If you’re guilty of any of the above financial red flags, you could be unwittingly lowering your chances of finding a partner. Fortunately, by making some changes to your money behaviors, you can improve your finances — and possibly your love life.

“There are a few simple ways to develop healthy financial habits and avoid many of the most common red flags for potential romantic partners,” said Mary Hines Droesch, head of consumer and small business products at Bank of America.

Make Your Money Work for You

She recommends adopting the following financial behaviors.

Pay Your Bills On Time and In Full Every Month

Missing bill payments or not paying them in full is the No. 1 financial red flag identified by the survey.
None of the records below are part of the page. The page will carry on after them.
1. orthorhombic Na₆Ra₃Nb₂O₁₁ [Pmma], T = 300 K: ML-DFT-r2SCAN isotopically pure lattice thermal conductivity 1.6 W/(m K)
2. triclinic tin(IV) pyrophosphate (SnP₂O₇) [P-1], T = 300 K: ML-r2SCAN+U isotopically pure lattice thermal conductivity 3.2 W/(m K)
3. orthorhombic Zn₂GaTaN₄ [Pmn2₁], T = 300 K: ML-DFT-r2SCAN isotopically pure lattice thermal conductivity 44 W/(m K)
4. triclinic CaSnGe₂O₇ [P-1], T = 300 K: ML-DFT-r2SCAN isotopically pure lattice thermal conductivity 2.4 W/(m K)
5. monoclinic La₃MgBe₃Cu₃Te₁₀ [Pc]: ML-DFT-r2SCAN mean lattice thermal conductivity with one isotope of each element at 300 K by the Boltzmann equation in r2SCAN 1.1 W/(m K)
6. tetragonal CGeO₄ [I4₁/amd], temperature: 300: ML-DFT-r2SCAN mean lattice thermal conductivity with one isotope of each element at 300 K by the Boltzmann equation in r2SCAN 15 W/(m K)
7. Bi2MgSnO6 [R3], at 300 K: ML-DFT-r2SCAN isotopically pure lattice thermal conductivity 3 W/(m K)
8. hexagonal GaScO₃ [P6₃cm], T = 300 K: ML-DFT-r2SCAN isotopically pure lattice thermal conductivity 13 W/(m K)
9. monoclinic CuScSe₂ [C2/m]: ML-r2SCAN+rVV10 mean lattice thermal conductivity with one isotope of each element at 300 K by the Boltzmann equation in r2SCAN 3.1 W/(m K)
10. rhombohedral Mg₂Be₂ZnN₂O₂ [R-3m], T = 300 K: ML-DFT-r2SCAN isotopically pure lattice thermal conductivity 16 W/(m K)
11. tetragonal CdHg₃As₈O₂₄ [P4/mmm], T = 300 K: ML-DFT-r2SCAN isotopically pure lattice thermal conductivity 3.2 W/(m K)
12. Na4RuH6 [P4/mnc], temperature: 300: ML-DFT-r2SCAN mean lattice thermal conductivity with one isotope of each element at 300 K by the Boltzmann equation in r2SCAN 2.8 W/(m K)
13. monoclinic IrSbP [P2₁/c], T = 300 K: ML-DFT-r2SCAN isotopically pure lattice thermal conductivity 33 W/(m K)
14. cubic PdAuF₆ [I2₁3], T = 300 K: ML-DFT-r2SCAN isotopically pure lattice thermal conductivity 2.0 W/(m K)
15. monoclinic Cu₂ZnSnTe₂Se₂ [C2], T = 300 K: ML-r2SCAN+rVV10 isotopically pure lattice thermal conductivity 7 W/(m K)
16. monoclinic Ba₁₄La₈Sb₇PtO₄₅ [P2₁/c], T = 300 K: ML-DFT-r2SCAN isotopically pure lattice thermal conductivity 1.2 W/(m K)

Properties predicted by machine learning (not first-principles results).

We ran ML-DFT-r2SCAN on monoclinic Ba₄Sb₂O₉ [P2₁/c, No. 14] and found that its energy of zero-point lattice vibrations is 53.6 meV/atom.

K2O3Te (P-3), substitutional N on the O site (N_O), growth conditions giving the lowest defect formation energy
functional: ML-r²SCAN with HSE06 band edges
remark: further charges may be stable
defect formation energy at the valence band maximum (q = +2): 1.4 eV

B2NO7TlZn2 (C2/c)
functional: ML-HSEsol
net spin moment: 0.00 μ_B/atom

Ba2GePa (Fm-3m)
functional: ML-r2SCAN
bulk modulus (K): 33 GPa

AgBi2S3F (P21/m)
functional: ML-r²SCAN+rVV10
vibrational contribution to the free energy at 50 K: 26 meV per atom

Crystal	Symmetry	Theory	Result
Rb5V2O8(O2)2	P4/mnc	ML-r²SCAN	spontaneous magnetization 0.038 T
Ba2CrWO6	I4/mmm	ML-r2SCAN+U	effective mass of holes in the a–b plane 2.25 m_e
# Learned estimates of DFT results for real and hypothetical materials (not calculations)

According to ML-r²SCAN, Cr4Sc7Th21 [P4/mmm] has a bulk modulus B0 of 53 GPa.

Neural-network predictions for known or invented materials

an ML model of the study of adsorption in HSE06+D4 (starting from r²SCAN's structures) gives a (081)-oriented surface of Ta$_{2}$Sc$_{12}$La$_{6}$Se$_{2}$S$_{7}$O$_{3}$ [Cmmm] an energy change on hydrogen adsorption using the HSE06 hybrid functional with Grimme's D4 dispersion of -1.28 eV.
ML-DFT-r2SCAN gives NaNi2Te3 [P63/mmc] a formation energy from the elements of -0.40 eV/atom.
ML-HSE06 + SOC gives the AlAs$_{0.0625}$P$_{0.9375}$/In$_{0.3125}$Al$_{0.6875}$P interface, (001) orientation, at the in-plane lattice constant of InP (remark: this method failed a lab check) a ΔE$_{c}$ (In$_{0.3125}$Al$_{0.6875}$P relative to AlAs$_{0.0625}$P$_{0.9375}$) of 0.23 eV.
ML-DFT-r2SCAN predicts that the crystalline SrAlN$_{2}$/HfO$_{2}$ interface, with 4.5 interfacial O atoms per nm² (remark: a learned potential made the glass; this method failed a lab check) has a gate electrode EWF of 3.98 eV.
an ML model of a dielectric-dependent hybrid + SOC gives CaTiO3/Sr0.5Pb0.5Hf0.5Ge0.5O3 on NdGaO3(001) (remark: this method failed a lab check) a ΔE$_{c}$ (Sr$_{0.5}$Pb$_{0.5}$Hf$_{0.5}$Ge$_{0.5}$O$_{3}$ relative to CaTiO$_{3}$) of 1.14 eV.
ML-PBEsol + SOC gives BiIn$_{2}$Te [R$\bar{3}$m] a bulk resistivity at room temperature of 23.4 μΩ cm.
ML-r²SCAN+rVV10 predicts that Zr$_{2}$LiBr$_{9}$ [P2/c] has a hole effective mass of 3.19 m_e.
ML-r²SCAN and r²SCAN+rVV10 predicts that CuLaTeSe [P3m1] has a static ε$_{r}$ of 15.4.
ML-DFT-r2SCAN gives amorphous Ni65B17Ta10P8 (remark: a learned potential made the glass) a ΔE$_{f}$ of -0.25 eV/atom.
ML-r²SCAN+rVV10 gives amorphous Si23Sb24Te53 (remark: a learned potential made the glass) a modulus of elasticity in tension of 20.0 GPa.
ML-r²SCAN+rVV10 gives Tl3La2YS6 [C2/m] a hole effective mass of 0.41 m_e.
ML-DFT-r2SCAN predicts that a (010)-oriented surface of ZnErNaSe$_{3}$ [Cmcm] has a surface energy of 0.28 J m⁻².
ML-r²SCAN+rVV10 gives AgScO$_{2}$(0001) (R$\bar{3}$m) grown on PbTi$_{3}$O$_{7}$(100) (P2$_{1}$/m) (remark: this method failed a lab check) a work of separation per unit area of 1.41 J m⁻².
ML-HSE06, on the structure from r²SCAN gives AgGd3W3SiO16 [P-1] an optical dielectric constant of 4.11.
ML-r²SCAN with HSE06's shift predicts that Si$_{23.8}$B$_{10.7}$Al$_{6.6}$O$_{30.1}$N$_{28.9}$ glass (remark: a learned potential made the glass; this method failed a lab check) has an estimated Tauc-plot optical bandgap of 5.13 eV.
ML-HSE06 + SOC predicts that the In$_{0.3125}$Al$_{0.6875}$P/AlAs interface, (110) orientation, at the in-plane lattice constant of Zn$_{0.125}$Mg$_{0.875}$S (remark: this method failed a lab check) has a ΔE$_{c}$ (AlAs relative to In$_{0.3125}$Al$_{0.6875}$P) of 0.01 eV.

Developing the habit of paying your full balance by the deadline will serve you well in the long run and prevent accruing late fees,” Hines Droesch said. “Do your best to live within or below your means to continue on the path toward financial success.”

Create a Budget

Not sticking to a budget is a financial red flag for more than 40% of Americans.

“Budgeting is one of the fundamental ways to ensure you’re being financially responsible,” Hines Droesch said. “Make sure you set up a proper savings plan, as not having one is another red flag for 35% of people. Take a realistic look at where spending has increased so you know where to cut back, and pool the appropriate amount of funds into your savings.”

Build an Emergency Fund

“Emergency funds can act as a financial cushion for unforeseen events, including a recession, and for 36% of Americans, not having this fund is a financial red flag,” Hines Droesch said.

She recommends saving anywhere from three months to one year’s worth of living expenses, depending on what’s a realistic goal for you.

“Once you’ve established a savings rhythm that fits your current lifestyle, continue growing your emergency fund over time with regular contributions,” Hines Droesch said. “Don’t forget to save in a separate account as a first line of defense to reserve your emergency fund truly for emergencies.”